• REQUIRED ACTION:
Answer these questions from the thread below on removing a stateful service, marking your answers with the same letters.
(a) According to the failed upgrade's message, what had to be done first?
(b) Which three things must be planned before coding the service?
(c) What will be added to make future changes "Forward-Backward Compatible"?

• TEXT SECTION:
Hi,
We have an application with multiple stateful and stateless services. We wanted to remove one of the stateful services from our application. We did that and the upgrade failed saying that you first have to remove the service from the application deployed in the cluster. According to this stackoverflow question we know that we have two options.
We wanted to apply the later solution but we were confused a bit if this was the standard practice for handling such scenarios?
Hi @muradkhateeb78, Stateful services are meant to behave like that. This means that, before coding the service, you must plan/design the partitions, ranges and Key strategy.
Once the _state_ is created, that's it! So the only way to recreate it is to create a new version of the service, which is the correct and expected behavior of a micro serviced-based approach.
The flow is, design the Version # 1 of the service and state, a change comes in or partitions need to be recreated, then add a new Version 2 of the same service to accommodate change. Also, Don't forget to decommission the old state, which is a common practice when versioning service.
That means you should use your _old version_ of your service to remove the state.
I believe SF is rightfully indicating you must remove that service, or better said, the V1 of your service.
How does that sound to you?
Thanks @abarberenaCPDS.
This is exactly what we are doing, we are removing the version V1 and upgrading, since removing that serivce isn't costing us much and then we would redesign the schema for the same service, add it again and upgrade it. Hope this would solve the issue. Also we will be adding data contracts to make the future changes Forward-Backward Compatible. That seems like a proper way to handle this scenario in our case....?
Yes you do have to manually/explicitly remove the service instances from the application before you can remove the type. This is to prevent accidental errors which change the type from auto-deleting existing services. We don't typically recommend you "automatically" do this for this reason, deleting services should be an explicit action.

• DATASET:

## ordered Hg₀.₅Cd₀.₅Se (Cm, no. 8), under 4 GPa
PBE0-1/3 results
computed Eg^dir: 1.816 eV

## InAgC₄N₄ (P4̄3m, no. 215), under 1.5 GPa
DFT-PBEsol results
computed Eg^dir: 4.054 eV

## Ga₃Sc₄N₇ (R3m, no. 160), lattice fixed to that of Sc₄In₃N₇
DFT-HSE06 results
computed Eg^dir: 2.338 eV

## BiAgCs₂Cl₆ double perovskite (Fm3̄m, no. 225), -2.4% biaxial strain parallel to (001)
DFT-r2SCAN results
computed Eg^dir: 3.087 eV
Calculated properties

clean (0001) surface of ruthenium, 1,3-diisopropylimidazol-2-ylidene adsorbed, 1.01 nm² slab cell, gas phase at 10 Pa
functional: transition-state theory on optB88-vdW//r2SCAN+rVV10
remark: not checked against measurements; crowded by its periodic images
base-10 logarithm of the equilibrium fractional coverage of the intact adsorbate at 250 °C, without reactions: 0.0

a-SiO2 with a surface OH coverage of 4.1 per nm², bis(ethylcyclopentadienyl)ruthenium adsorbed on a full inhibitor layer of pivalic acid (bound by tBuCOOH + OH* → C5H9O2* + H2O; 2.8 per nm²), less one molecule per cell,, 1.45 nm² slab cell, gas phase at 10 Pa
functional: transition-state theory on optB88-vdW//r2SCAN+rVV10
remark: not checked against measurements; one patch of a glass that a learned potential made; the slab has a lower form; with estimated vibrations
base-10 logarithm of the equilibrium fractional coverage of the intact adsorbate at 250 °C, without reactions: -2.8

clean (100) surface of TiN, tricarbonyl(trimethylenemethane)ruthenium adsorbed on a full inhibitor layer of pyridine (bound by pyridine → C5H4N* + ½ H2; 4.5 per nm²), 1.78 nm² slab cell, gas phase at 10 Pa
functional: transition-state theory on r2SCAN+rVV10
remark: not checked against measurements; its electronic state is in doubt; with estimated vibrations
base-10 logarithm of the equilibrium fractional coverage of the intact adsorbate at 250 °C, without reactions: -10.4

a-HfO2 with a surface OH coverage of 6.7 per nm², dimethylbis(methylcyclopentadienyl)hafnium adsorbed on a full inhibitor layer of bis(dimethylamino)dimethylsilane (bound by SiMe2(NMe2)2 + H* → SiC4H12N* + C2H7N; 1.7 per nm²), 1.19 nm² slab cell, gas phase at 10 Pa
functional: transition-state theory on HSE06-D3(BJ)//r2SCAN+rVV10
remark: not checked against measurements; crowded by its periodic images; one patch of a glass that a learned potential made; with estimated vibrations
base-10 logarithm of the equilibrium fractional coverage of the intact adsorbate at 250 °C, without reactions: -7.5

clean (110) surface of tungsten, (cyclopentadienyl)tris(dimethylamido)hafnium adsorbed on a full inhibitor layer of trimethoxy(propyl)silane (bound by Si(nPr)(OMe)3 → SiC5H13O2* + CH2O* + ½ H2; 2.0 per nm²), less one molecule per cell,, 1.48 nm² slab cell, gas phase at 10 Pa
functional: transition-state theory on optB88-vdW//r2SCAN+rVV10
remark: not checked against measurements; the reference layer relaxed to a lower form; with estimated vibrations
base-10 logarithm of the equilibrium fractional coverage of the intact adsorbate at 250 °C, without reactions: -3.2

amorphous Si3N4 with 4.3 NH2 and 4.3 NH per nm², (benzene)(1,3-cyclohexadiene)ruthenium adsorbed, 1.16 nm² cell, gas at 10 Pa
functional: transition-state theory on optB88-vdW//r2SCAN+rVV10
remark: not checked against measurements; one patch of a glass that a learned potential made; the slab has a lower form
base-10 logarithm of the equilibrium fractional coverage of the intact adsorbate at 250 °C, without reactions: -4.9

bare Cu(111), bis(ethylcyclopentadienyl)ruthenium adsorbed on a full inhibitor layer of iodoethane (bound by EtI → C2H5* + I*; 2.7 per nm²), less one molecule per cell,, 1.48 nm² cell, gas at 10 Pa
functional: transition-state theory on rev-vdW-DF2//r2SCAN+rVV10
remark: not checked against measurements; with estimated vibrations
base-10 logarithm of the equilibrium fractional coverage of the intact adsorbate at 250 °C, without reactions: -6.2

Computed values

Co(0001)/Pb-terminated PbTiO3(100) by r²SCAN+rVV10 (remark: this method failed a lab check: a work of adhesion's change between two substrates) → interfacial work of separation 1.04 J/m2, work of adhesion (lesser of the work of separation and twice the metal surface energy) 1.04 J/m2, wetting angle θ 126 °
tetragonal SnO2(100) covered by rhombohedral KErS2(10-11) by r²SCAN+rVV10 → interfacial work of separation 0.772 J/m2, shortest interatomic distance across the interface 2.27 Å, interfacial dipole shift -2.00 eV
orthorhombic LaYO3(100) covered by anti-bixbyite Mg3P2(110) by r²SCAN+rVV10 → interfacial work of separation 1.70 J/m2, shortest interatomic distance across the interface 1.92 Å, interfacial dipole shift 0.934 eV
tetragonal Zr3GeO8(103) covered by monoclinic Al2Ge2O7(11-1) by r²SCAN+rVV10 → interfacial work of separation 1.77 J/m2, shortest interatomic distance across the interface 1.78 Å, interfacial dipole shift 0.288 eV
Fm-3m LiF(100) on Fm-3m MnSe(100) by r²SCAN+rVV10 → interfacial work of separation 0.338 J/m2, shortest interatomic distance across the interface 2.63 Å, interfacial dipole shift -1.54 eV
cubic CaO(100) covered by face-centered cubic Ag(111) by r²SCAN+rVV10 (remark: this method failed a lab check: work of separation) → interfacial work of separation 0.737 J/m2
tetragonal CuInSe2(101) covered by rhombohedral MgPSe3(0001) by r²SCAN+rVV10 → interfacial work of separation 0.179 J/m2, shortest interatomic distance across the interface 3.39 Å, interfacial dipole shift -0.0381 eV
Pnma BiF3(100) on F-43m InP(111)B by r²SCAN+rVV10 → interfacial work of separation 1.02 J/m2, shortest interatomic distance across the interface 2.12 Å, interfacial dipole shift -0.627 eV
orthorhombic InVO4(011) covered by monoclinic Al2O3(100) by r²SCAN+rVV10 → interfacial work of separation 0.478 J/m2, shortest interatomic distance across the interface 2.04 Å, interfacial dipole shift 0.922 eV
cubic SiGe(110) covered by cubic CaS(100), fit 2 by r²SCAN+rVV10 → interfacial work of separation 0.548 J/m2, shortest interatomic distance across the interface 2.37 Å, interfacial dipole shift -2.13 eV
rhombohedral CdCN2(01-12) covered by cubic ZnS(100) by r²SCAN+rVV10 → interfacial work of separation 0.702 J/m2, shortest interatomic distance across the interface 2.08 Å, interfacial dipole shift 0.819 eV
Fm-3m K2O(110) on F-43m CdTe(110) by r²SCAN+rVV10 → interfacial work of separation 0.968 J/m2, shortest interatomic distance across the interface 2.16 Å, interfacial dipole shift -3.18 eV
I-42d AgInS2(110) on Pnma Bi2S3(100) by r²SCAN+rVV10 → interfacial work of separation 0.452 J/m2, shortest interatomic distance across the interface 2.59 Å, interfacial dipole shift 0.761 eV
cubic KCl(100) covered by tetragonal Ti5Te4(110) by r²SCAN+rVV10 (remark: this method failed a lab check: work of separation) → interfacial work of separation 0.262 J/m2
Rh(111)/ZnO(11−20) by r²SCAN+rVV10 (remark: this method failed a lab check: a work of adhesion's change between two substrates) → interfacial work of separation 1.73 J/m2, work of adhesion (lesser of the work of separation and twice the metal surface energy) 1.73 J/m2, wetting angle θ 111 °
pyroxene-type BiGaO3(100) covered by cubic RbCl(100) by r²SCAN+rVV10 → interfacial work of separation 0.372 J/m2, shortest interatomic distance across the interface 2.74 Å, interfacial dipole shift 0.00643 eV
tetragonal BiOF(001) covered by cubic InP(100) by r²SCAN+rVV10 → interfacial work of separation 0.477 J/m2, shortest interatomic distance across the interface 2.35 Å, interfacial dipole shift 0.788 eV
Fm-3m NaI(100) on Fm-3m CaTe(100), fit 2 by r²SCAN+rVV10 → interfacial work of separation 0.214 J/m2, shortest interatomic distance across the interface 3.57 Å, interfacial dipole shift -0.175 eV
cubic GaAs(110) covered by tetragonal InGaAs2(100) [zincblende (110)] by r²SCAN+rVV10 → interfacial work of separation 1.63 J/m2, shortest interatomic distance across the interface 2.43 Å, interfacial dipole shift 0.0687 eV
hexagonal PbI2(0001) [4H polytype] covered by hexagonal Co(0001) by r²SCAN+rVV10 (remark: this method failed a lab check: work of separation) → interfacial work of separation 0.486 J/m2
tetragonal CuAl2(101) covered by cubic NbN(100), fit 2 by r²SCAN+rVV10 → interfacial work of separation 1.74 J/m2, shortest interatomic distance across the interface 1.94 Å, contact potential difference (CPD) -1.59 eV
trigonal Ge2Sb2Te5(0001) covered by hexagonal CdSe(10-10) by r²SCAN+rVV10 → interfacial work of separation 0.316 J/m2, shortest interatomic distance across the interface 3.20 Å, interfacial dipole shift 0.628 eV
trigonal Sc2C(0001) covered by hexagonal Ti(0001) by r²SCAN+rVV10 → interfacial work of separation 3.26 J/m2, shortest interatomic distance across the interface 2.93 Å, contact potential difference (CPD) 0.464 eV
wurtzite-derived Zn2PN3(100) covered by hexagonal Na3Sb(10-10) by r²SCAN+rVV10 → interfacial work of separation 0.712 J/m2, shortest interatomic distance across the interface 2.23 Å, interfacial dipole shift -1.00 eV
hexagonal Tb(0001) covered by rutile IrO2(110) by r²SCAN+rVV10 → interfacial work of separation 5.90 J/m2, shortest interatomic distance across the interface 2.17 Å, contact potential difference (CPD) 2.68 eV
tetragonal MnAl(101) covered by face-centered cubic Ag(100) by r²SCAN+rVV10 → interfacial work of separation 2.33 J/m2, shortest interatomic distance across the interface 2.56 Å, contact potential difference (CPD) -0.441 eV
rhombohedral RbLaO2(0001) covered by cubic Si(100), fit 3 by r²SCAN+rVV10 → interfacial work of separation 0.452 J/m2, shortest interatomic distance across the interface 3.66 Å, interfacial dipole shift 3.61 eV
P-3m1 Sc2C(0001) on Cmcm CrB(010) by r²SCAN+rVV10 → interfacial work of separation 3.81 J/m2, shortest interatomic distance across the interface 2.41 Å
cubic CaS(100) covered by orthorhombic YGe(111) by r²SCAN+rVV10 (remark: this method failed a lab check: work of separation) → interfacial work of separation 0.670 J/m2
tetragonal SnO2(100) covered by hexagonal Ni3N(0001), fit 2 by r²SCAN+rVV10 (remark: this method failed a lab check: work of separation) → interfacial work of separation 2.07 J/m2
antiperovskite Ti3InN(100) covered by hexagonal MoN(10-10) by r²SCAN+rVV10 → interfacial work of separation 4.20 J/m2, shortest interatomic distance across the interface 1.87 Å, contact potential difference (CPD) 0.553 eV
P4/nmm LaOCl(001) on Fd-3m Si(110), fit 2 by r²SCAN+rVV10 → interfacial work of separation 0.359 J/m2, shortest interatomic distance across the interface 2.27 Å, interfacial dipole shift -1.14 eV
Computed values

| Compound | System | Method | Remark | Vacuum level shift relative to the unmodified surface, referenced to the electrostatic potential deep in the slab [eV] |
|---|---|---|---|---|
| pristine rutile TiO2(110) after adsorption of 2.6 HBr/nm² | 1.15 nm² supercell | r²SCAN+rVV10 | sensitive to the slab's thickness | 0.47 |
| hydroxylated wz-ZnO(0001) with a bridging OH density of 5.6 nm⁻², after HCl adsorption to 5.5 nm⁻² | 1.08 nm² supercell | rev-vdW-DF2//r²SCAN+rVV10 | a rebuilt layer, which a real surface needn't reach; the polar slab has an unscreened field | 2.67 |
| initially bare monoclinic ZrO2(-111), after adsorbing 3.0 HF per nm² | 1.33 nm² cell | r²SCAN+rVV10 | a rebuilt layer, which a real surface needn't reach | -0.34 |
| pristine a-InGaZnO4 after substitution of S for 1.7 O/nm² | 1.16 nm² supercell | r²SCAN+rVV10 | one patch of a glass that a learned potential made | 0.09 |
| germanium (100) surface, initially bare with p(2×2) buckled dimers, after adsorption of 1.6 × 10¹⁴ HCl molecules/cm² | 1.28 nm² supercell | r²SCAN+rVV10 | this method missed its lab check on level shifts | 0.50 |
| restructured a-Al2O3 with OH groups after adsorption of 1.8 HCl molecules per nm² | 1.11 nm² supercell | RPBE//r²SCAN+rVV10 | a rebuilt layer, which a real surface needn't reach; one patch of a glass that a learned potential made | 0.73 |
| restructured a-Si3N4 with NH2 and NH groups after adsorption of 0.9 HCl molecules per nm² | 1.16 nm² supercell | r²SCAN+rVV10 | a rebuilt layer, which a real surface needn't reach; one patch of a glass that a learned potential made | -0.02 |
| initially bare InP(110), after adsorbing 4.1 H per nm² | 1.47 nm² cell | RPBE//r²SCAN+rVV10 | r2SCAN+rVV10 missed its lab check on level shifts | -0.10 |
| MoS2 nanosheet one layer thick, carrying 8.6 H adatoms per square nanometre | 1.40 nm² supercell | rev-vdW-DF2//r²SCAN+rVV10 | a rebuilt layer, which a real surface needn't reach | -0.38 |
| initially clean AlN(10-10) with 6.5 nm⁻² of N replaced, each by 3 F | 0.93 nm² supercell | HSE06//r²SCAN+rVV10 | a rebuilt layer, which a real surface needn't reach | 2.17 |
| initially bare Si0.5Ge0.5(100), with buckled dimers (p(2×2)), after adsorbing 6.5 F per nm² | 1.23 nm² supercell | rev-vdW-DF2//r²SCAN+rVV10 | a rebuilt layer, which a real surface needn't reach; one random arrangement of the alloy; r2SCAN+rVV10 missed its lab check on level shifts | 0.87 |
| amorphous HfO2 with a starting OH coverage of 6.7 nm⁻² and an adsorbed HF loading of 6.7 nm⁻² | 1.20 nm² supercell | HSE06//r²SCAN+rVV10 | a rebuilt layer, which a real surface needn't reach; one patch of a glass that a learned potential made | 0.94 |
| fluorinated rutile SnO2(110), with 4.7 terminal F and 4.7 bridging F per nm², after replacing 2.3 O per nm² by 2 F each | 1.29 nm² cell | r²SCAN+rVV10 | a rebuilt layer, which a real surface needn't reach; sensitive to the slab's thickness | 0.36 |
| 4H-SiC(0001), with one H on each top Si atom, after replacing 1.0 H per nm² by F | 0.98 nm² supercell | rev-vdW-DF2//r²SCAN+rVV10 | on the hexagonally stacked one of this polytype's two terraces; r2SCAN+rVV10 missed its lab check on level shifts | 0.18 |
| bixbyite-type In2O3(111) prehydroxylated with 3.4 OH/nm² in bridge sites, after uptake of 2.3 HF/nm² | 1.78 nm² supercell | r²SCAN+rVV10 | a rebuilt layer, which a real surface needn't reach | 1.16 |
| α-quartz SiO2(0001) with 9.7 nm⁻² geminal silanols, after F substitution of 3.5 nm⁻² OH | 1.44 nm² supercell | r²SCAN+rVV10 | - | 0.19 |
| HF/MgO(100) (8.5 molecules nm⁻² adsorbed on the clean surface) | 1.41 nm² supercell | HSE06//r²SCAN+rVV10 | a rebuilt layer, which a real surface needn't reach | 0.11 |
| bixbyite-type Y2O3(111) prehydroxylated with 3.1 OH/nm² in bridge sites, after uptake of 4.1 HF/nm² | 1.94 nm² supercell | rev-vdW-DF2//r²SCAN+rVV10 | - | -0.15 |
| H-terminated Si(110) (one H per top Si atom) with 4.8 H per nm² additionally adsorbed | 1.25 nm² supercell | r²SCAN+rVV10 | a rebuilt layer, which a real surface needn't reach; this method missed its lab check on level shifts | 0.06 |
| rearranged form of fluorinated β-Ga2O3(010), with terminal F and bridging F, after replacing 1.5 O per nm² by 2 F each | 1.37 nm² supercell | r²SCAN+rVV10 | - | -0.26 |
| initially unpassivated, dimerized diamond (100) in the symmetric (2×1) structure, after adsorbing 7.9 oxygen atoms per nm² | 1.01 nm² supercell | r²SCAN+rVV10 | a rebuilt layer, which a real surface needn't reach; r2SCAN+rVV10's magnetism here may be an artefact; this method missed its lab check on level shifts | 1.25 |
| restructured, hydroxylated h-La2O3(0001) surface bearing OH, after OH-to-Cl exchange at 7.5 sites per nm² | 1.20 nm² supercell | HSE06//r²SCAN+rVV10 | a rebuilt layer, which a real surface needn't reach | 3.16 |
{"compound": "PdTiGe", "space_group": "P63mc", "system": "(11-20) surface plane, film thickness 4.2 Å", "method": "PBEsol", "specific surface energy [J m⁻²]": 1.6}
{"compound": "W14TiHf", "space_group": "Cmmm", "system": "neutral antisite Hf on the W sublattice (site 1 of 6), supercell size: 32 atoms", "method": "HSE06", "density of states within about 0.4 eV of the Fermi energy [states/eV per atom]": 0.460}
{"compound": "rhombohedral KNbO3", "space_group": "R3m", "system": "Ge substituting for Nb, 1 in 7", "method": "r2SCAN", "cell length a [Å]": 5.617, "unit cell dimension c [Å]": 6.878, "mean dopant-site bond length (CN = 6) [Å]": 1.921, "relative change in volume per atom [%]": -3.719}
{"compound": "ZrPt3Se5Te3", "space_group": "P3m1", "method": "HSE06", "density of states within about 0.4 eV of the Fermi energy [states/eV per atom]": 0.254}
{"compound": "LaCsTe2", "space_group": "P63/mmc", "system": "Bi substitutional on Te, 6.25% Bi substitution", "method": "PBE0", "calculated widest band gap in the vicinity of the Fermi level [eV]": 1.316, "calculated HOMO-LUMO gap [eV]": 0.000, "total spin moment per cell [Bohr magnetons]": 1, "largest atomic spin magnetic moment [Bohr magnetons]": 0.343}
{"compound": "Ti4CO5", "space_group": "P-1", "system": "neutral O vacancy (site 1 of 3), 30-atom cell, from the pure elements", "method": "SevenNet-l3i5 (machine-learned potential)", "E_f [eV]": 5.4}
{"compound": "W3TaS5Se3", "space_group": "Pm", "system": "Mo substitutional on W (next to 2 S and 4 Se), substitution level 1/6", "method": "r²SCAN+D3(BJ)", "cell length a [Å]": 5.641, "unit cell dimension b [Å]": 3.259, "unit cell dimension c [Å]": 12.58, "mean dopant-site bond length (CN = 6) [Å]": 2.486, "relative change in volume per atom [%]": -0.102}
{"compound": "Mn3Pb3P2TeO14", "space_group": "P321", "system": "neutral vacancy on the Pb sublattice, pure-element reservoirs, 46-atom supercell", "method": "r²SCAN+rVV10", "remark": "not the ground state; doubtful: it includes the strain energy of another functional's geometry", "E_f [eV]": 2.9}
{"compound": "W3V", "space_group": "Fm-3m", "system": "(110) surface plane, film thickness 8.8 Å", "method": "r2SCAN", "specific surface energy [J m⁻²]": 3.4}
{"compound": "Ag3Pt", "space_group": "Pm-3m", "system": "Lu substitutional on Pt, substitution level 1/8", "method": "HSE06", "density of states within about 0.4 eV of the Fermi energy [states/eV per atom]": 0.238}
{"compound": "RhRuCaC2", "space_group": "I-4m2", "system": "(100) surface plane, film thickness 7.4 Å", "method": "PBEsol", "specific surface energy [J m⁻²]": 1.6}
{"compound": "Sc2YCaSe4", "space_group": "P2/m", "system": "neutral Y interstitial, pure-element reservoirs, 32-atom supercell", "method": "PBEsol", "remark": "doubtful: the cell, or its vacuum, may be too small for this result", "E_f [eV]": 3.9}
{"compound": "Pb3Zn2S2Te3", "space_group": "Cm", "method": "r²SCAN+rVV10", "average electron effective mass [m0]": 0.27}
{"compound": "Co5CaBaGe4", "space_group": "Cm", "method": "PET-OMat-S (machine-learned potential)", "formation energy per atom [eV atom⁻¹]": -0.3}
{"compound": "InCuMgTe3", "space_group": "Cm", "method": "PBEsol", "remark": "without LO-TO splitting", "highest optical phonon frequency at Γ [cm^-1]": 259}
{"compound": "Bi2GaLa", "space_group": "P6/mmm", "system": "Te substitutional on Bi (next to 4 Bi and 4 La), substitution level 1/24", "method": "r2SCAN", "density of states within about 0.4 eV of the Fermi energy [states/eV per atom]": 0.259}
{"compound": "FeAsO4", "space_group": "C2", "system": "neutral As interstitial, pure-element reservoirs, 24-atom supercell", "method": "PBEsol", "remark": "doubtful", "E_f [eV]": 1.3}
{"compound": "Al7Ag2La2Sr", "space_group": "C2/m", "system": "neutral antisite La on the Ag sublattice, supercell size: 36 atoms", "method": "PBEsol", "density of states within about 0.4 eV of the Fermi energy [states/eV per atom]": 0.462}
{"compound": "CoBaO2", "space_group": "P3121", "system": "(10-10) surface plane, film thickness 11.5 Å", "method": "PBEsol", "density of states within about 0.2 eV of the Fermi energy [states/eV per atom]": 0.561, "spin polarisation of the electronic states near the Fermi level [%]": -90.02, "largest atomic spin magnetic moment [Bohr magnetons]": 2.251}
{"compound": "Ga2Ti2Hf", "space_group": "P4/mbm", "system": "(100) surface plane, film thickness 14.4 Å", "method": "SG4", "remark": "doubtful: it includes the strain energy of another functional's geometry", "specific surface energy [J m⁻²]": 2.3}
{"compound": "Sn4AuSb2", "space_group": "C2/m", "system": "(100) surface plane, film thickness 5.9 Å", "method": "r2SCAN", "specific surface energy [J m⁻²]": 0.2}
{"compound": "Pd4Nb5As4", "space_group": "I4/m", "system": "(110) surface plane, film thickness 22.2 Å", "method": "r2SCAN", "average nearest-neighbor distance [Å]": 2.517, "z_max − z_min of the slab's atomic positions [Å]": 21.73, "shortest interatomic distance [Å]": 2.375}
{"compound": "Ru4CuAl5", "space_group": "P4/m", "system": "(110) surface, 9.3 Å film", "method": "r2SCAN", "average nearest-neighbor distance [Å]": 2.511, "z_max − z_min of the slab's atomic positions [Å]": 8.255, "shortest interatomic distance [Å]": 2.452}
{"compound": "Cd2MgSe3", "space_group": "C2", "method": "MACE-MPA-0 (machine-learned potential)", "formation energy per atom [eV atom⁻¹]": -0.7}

• TASK ANSWER:
(a) The service had to be removed from the application deployed in the cluster.
(b) The partitions, ranges and key strategy.
(c) Data contracts.